2 Syntax in Redex

8.10

2 Syntax in Redex

The first part of my language model is defining the collection expressions in my language. This includes the expressions of my language, the types, and the data. Sometimes I encode the meta structures—environments, machine configurations, etc—as syntax. I will also usually encode simple properties of interest in syntax, such as whether a term is a value or not. This is exactly what we do on paper in programming languages research.

After I have defined a syntax, Redex can do the following things for me:

decide whether an s-expression matches a BNF nonterminal
decompose a term via pattern matching
decide α-equivalence of two terms
perform substitution
generate expressions the match a nonterminal

2.1 Syntax TLDR

In short, Redex makes defining and working with syntax damn simple. I use define-language to create BNF grammars. With #:binding-forms (binding forms), I get capture-avoiding substitution (substitute), and α-equivalence (alpha-equivalent?), for free while retaining named identifiers rather than annoying representations such as de Bruijn. Using define-extended-language, I can easily extend existing languages, which can make it easy to modularize grammars; although, I usually avoid it because then I have to remember too many language identifiers. I use redex-match?, redex-match, and redex-let to query whether expressions match nonterminals and to let Redex decompose syntax for me. I use the test functions test-predicate, test-equal, test-results, and the parameter default-equiv, for writing test suites about syntax, and redex-check to do random testing of syntactic properties.

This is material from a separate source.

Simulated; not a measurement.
{"formula": "Hf2N2S", "space_group": "P-3m1", "property": "point defect", "of": {"defect": "P on S's site"}, "method": {"name": "r²SCAN supercell at one k-point, searched from several starting structures in PBEsol, corrected for its size, and set against HSE06's band edges", "program": "VASP 6.6.1, with our DFT code for the band edges and the permittivity, and pydefect 0.10.1 for the correction", "known_error": "Twenty-four acceptors' levels were 0.26 eV from measured ones on average, and mostly too deep; formation energies were 0.5 eV off for Schottky and Frenkel pairs, nearly all in halides, and a like calculation of neutral oxygen vacancies was 0.8 eV off."}, "notes": ["Charges from +1 to −1 were calculated, in a supercell of 60 atoms whose images lie 9.6 Å apart. There, at one mean-value k-point, away from Γ, VASP relaxed nine defect structures with PBEsol, and then, with r²SCAN, the best at each charge that the defect held. A relaxation stops, often at its first step in the second functional, once it is predicted to gain under 4 meV more in the first or 8 meV in the second, and that gain is counted. One that runs out of steps may have up to 50 meV left. The size correction (after Kumagai and Oba) uses a static permittivity of 21 to 25 by axis.", "Only the nearest neighbours are listed, so longer bonds may be left out.", "The remaining notes are on the crystal's structure and ground state.", "A real form can lie above another if it is made at high pressure or temperature. DFT can also misrank two forms, as r²SCAN puts rutile above anatase, and hcp Co above bcc.", "The gap in r²SCAN is typically 20 to 30% too narrow, by our tests."], "caution": "Some of these results are doubtful; see the notes after them.", "values": {"host_band_gap_eV": 1.76, "stable_charges": [0, -1], "transition_levels": [{"charges": "0/-1", "above_valence_band_eV": 0.01, "below_conduction_band_eV": 1.75, "kind": "shallow acceptor"}], "formation_energy_with_fermi_level_at_valence_band_top_eV": {"0": 1.28, "-1": 1.29}, "formation_energy_with_fermi_level_in_mid_gap_eV": 0.41, "growth_for_these_energies": {"favours_the_defect": "most", "chemical_potentials_from_elements_at_0_K_eV": {"P": -0.02, "S": -1.85}, "in_equilibrium_with": ["solid Hf₃N₄ from the Materials Project", "solid HfP₂ from the Materials Project"]}}, "structure": {"cell": {"a": 3.579, "c": 6.418}, "sites": [["Hf", "2d", "1/3", "2/3", 0.2966], ["N", "2d", "1/3", "2/3", 0.6342], ["S", "1a", 0, 0, 0]], "relaxed_in": "r²SCAN", "starting_structure": "a calculated one from the Materials Project"}, "ground_state": {"method": "r²SCAN", "program": "our DFT code", "energy_above_hull_meV_per_atom": 15, "magnetic_order": "none"}, "notes_on_the_results": {"notes": ["Aligned by the mean electrostatic potential, HSE06's valence-band top lies 0.36 eV below r²SCAN's, and its conduction-band bottom 0.21 eV above r²SCAN's, whose gap is 1.20 eV with the supercell's settings. These values leave out spin–orbit coupling, which hardly changes the ground state's gap. Unless it is said below, a deep level stays put while those edges move, so its depth changes by that edge's shift.", "The level (0/−1) is shallow: no deeper state of its hole was found by a search that began in PBEsol, and a hydrogen-like model with a calculated band mass of 0.43 free-electron masses binds it by roughly 0.011 eV.", "At a charge of −1, it has 6 Hf at 2.77 Å and 6 N at 3.16 Å, where S had 6 Hf at 2.81 Å and 6 N at 3.13 Å.", "With the Fermi level at the valence-band top, the formation energy is 2.57 eV at a charge of +1. By these runs that charge is never stable, and in a larger cell the defect may not keep it.", "N₂ is taken as no richer than at 1000 K and 1 bar, and all else is at 0 K. With the Fermi level less than 0.47 eV below the conduction-band bottom its energy is below zero, so it would form until it had pushed the Fermi level back.", "The remaining notes are on the crystal's structure and ground state.", "The crystal lies 15 meV per atom above another structure of this formula, one built by analogy with a form of Zr₂N₂S, in space group P6_3/mmc."]}, "run_times": {"this_property": ["Our DFT code, r²SCAN single point (5 atoms, 196 k-points): 5 s on 4 vCPUs (AMD EPYC).", "Our DFT code, HSE06 single point (5 atoms, 243 k-points): 13 s on 16 vCPUs (AMD EPYC).", "Our DFT code, r²SCAN single point with band energies (5 atoms, 320 k-points, bands at 4 k-points): 5 s on 4 vCPUs (AMD EPYC).", "Our DFT code, r²SCAN DFPT Γ-point phonons, permittivity and Born charges with their ground state (5 atoms, 243 k-points, further k-points of its own for the field's response): 32 s on 4 vCPUs (AMD EPYC).", "pydefect, finite-size charge corrections, 8 runs: 2 to 3 s each on 4 vCPUs (AMD EPYC), summing to 21 s.", "Its runs, timed or not, include those on the perfect crystal, and any on an element, but not those behind its hull of competing phases."]}}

One caveat to be aware of is that grammars with side conditions prevent redex-check from working over the grammar.

There are two common pitfalls to avoid when working with syntax in Redex.

First, be careful about using untagged, arbitrary variables, such as by using variable or variable-not-otherwise-mentioned in your syntax definition. This makes it really easy to create arbitrary variable names, but also easy to make typos be interpreted as variables. This can cause very unexpected failures. Apparently valid matches will not fail to match and metafunctions can have undefined behavior. One way to help avoid this problem is to tag variables, either in the grammar or with a symbolic prefix using variable-prefix.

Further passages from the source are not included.